Sunday, 13 August 2023

Was Robert Burns big-headed?

He's Scotland national poet and well known throughout the world.  However, is there any way of proving whether Robert Burns was big-headed or not?  Perhaps there is - read on!

The photograph below shows perhaps one of the more unusual items on display in the Greenock Burns Club’s Exhibition and Archive room in Greenock’s Custom House.  The alien-like object is (supposedly) a copy of a cast of Robert Burn’s skull!  The story of how the original cast of his skull was made is quite strange.

Copy of cast of Robert Burns' skull

Robert Burns (1759-1796) died at Dumfries in July 1796.  He was buried with full military honours as a member of the Royal Dumfries Volunteers.  His funeral was described as “uncommonly splendid”.  The cortege, accompanied by the military band of the Cinque Ports Cavalry, consisted of the Royal Dumfries Volunteers, in full uniform, the Angusshire Fencibles and a procession of friends and relatives.  He was buried in a simple plot in the north-east portion of the burial ground of St Michael’s Church in Dumfries.  His body remained there until 1815 when a grand mausoleum was built in his honour, by public subscription, in the same graveyard.  His body was exhumed from its original grave.  Before being reinterred in the mausoleum, several people saw his remains.

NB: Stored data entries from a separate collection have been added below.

Computed values

MACE-MPA-0 (machine-learned potential) predicts that Ni₃V(101̄0) (P6₃/mmc, no. 194) (8.5 Å thick film) has a surface energy γ of 2.6 J/m². PET-OMAD-S+D3(BJ) (machine-learned potential) gives Rb₅H₃Cl₂ (C2/m, no. 12) a mean atomic volume of 28 A^3/atom. GGA-PBEsol gives the (11-20) surface of Hf2AlN (R-3m) (4.7 Å film) an electronic DOS in a window of about ±0.2 eV centered on the Fermi energy of 0.465 states/eV per atom. GGA-PBEsol predicts that Sn₂CuLi₂ (I4₁/amd, no. 141) has a heat of formation of -0.3 eV atom⁻¹. r2SCAN+rVV10 predicts that a neutral Mn vacancy in Ba2MnS3 (Pnma) (48-atom cell, from the pure elements) (remark: not the ground state; doubtful: it includes the strain energy of another functional's geometry) has a formation energy E_f of 3.6 eV. r²SCAN predicts that a neutral Pt vacancy in Pt₄Rh₄Mo (I4/mmm, no. 139) (supercell size: 27 atoms) has a mean radial shift ⟨Δr⟩ of the defect's first neighbours (negative if inward) of -0.065 Å and a displacement d_max of the most displaced host atom of 0.123 Å. r²SCAN predicts that MgZn2CoF8 (P-1) has a largest local spin magnetic moment μ_spin of 2.768 μ_B and an alloy formation enthalpy from the C2/m parent compounds Mg₃CoF₈ and Zn₃CoF₈ of 1.503 meV atom⁻¹. LDA+U gives the (010) surface of TiVO4 (Imm2) (5.6 Å film) a magnetic moment per atom of 0.2 μB per atom. GGA-PBEsol predicts that Ag₂KRbTe₂ (P3̄m1, no. 164) has a lowest zone-centre optic mode frequency (negative when imaginary) of 36.02 cm^-1. vdW-DF-C09 predicts that a neutral Pb-on-Se antisite defect (next to 1 Cd and 2 Pb) in CdPbSeTe (P1, no. 1) (36-atom supercell, referenced to the pure elements) (remark: doubtful: it includes the strain energy of another functional's geometry) has a formation energy E_f of 1.7 eV. rVV10 gives a sheet of HfZrS2Se2 (C2/m) (1 layer) a conduction-band effective mass of 0.50 m0. TASK gives an isolated sheet of Cd₂MgCl₆ (C2/m, no. 12) (2-layer slab) an ionization potential (IP) of 8.6 eV. GGA-PBEsol gives In replacing Zn in ZnCuAgY₃Mg₃ (P3, no. 143) (1/6 substitution) a substitution energy of -0.4 eV. HISS gives In₃Pd₁₃ (Amm2, no. 38) an electronic DOS in a window of about ±0.4 eV centered on the Fermi energy of 0.401 states/eV per atom. r²SCAN predicts that Mo₅W₄Zr(101) (P4/mmm, no. 123) (6.2 Å thick film) has a surface energy γ of 3.5 J/m². GGA-PBEsol gives Pt₃S₂O₂ (P4₂32, no. 208) a calculated E_g of 0.0 eV.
{"compound": "Cu (copper)", "space_group": "Fm-3m, #225", "system": "free-standing 1.68 nm diameter [100] nanowire, 69 atoms per repeat", "method": "PBEsol on rescaled r2SCAN geometries", "remark": "this method missed its lab check on elements' work functions", "work function Φ [eV]": 4.41}
{"compound": "Co(0001) (clean surface)", "system": "inhibitor layer of aniline (bound by aniline → C6H6N* + ½ H2), 1.47 nm² cell, 0.7 molecules per nm²", "method": "r2SCAN+rVV10", "electron work function [eV]": 4.20}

tetragonal ordered In0.6Al0.4P (I-4m2) was studied in rVV10, where its formation energy equals -0.4 eV/atom.

Within PBEsol, monoclinic Ga2Ge2O7 (C2/m) is found to have a formation energy of -1.7 eV/atom.

CdHgZn2TeSe3 (Cm) was studied in r2SCAN, where its formation energy equals -0.6 eV/atom.

monoclinic In2Al2N3As (Cm) was studied in PET-MAD-S 1.6 (machine-learned potential), where its formation energy equals -0.5 eV/atom.

Within r2SCAN+SOC, trigonal InGa5P3As3 (P3m1) (remark: doubtful: it includes the strain energy of another functional's geometry) is found to have a formation energy of -0.4 eV/atom.

Within r2SCAN, monoclinic Ge3SSe2 (C2/m) is found to have a formation energy of -0.1 eV/atom.

monoclinic Cd4Zn2Se3STe2 (C2) was studied in PBEsol+D3(BJ) (remark: doubtful: it includes the strain energy of another functional's geometry), where its formation energy equals -0.4 eV/atom.

tetragonal Cr3MnIn2 (P4mm) was studied in MACE-MPA-0 (machine-learned potential), where its formation energy equals 0.2 eV/atom.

Robert Burns mausoleum, St Michael's Church, Dumfries

A newspaper report described in great sycophantic detail what happened – “On opening the coffin, a spectacle was unfolded, which, considering the fame of the mighty dead, has rarely been witnessed by a single human being.  There lay the remains of the great poet, to all appearances entire, retaining various traces of recent vitality, or, to speak more correctly, exhibiting the features of one who had newly sunk into the sleep of death.  The forehead struck everyone, as beautifully arched, if not so high as might have been reasonably supposed, while the scalp was rather thickly covered with hair, and the teeth perfectly firm and white.”  His body was then placed in a vault in the mausoleum.

 


However, the poet’s eternal rest would once again be interrupted.  In 1834, Jean Armour, Robert Burns’ widow died, thirty-eight years after the death of her husband.  Her remains were to be interred in the family vault alongside Burns in the mausoleum.  The vault had been opened to receive her body.  This was described as “a work of considerable difficulty and labour”.  Consent had previously been obtained from members of Burns’ family by some who were determined to retrieve his skull and have it examined by a phrenologist.  

The night before Jean Armour’s funeral, ten men proceeded inside the vault.  Andrew Crombie had witnessed the first exhumation and re-interment of the remains in 1815 and knew where the head would be - “a few spadefuls of loose sandy soil being removed, the skull was brought into view and carefully lifted.”  It was reported that the skull was in good condition.  Some small portions of black hair, with a very few grey hairs intermixed were observed …”.  All debris was washed off the skull, plaster of Paris applied and the cast taken by James Fraser, plasterer.  Some of the others present in the vault had known Burns and some were just observing - John McDairmid (editor of the Dumfries Courier), Adam Rankine (merchant) James Bogie (gardener) and Thomas Carlyle (author).  Also present was GeorgeCombe (1788-1858), a native of Edinburgh, the phrenologist who had been given the honour of examining and measuring Robert Burns’ skull.  In order to get an idea of the size of the skull, the men tried their hats on it, none of which fit, which was seen as “a sufficient proof of its extraordinary size”!  Once the cast had been taken, the skull itself was then placed in a lead box and returned to its place in the Mausoleum.

"The upper or cerebral part of the skull is very massive!"

In 1834 phrenology – the study of the shape of the skull as a sign of personality – was a popular “new science” and George Combe was one of its main exponents.  After studying Burns’s skull, Combe produced a report based on its shape and measurements.  The report confirmed the personality traits that would have been expected by those aficionados of Burns’ work.  

Combe's phrenology report

Over the years since that first cast was made in 1834, many copies of the cast were produced and distributed.  It is a story that is typical of its time.  What if the skull had turned out to be very small?  I'm sure the eulogists would have found a way to explain that.  Certainly from Combe's measurements it would appear that Robert Burns did have quite a big head!

The cast of Robert Burns’ skull is just one of the many interesting exhibits in the Greenock Burns Club’s room in the Custom House in Greenock.  The Exhibition and Archive room is open from 12 till 2 on Saturdays during the summer and when larger cruise liners are visiting.  Please check for opening times on the Burns Club website before visiting.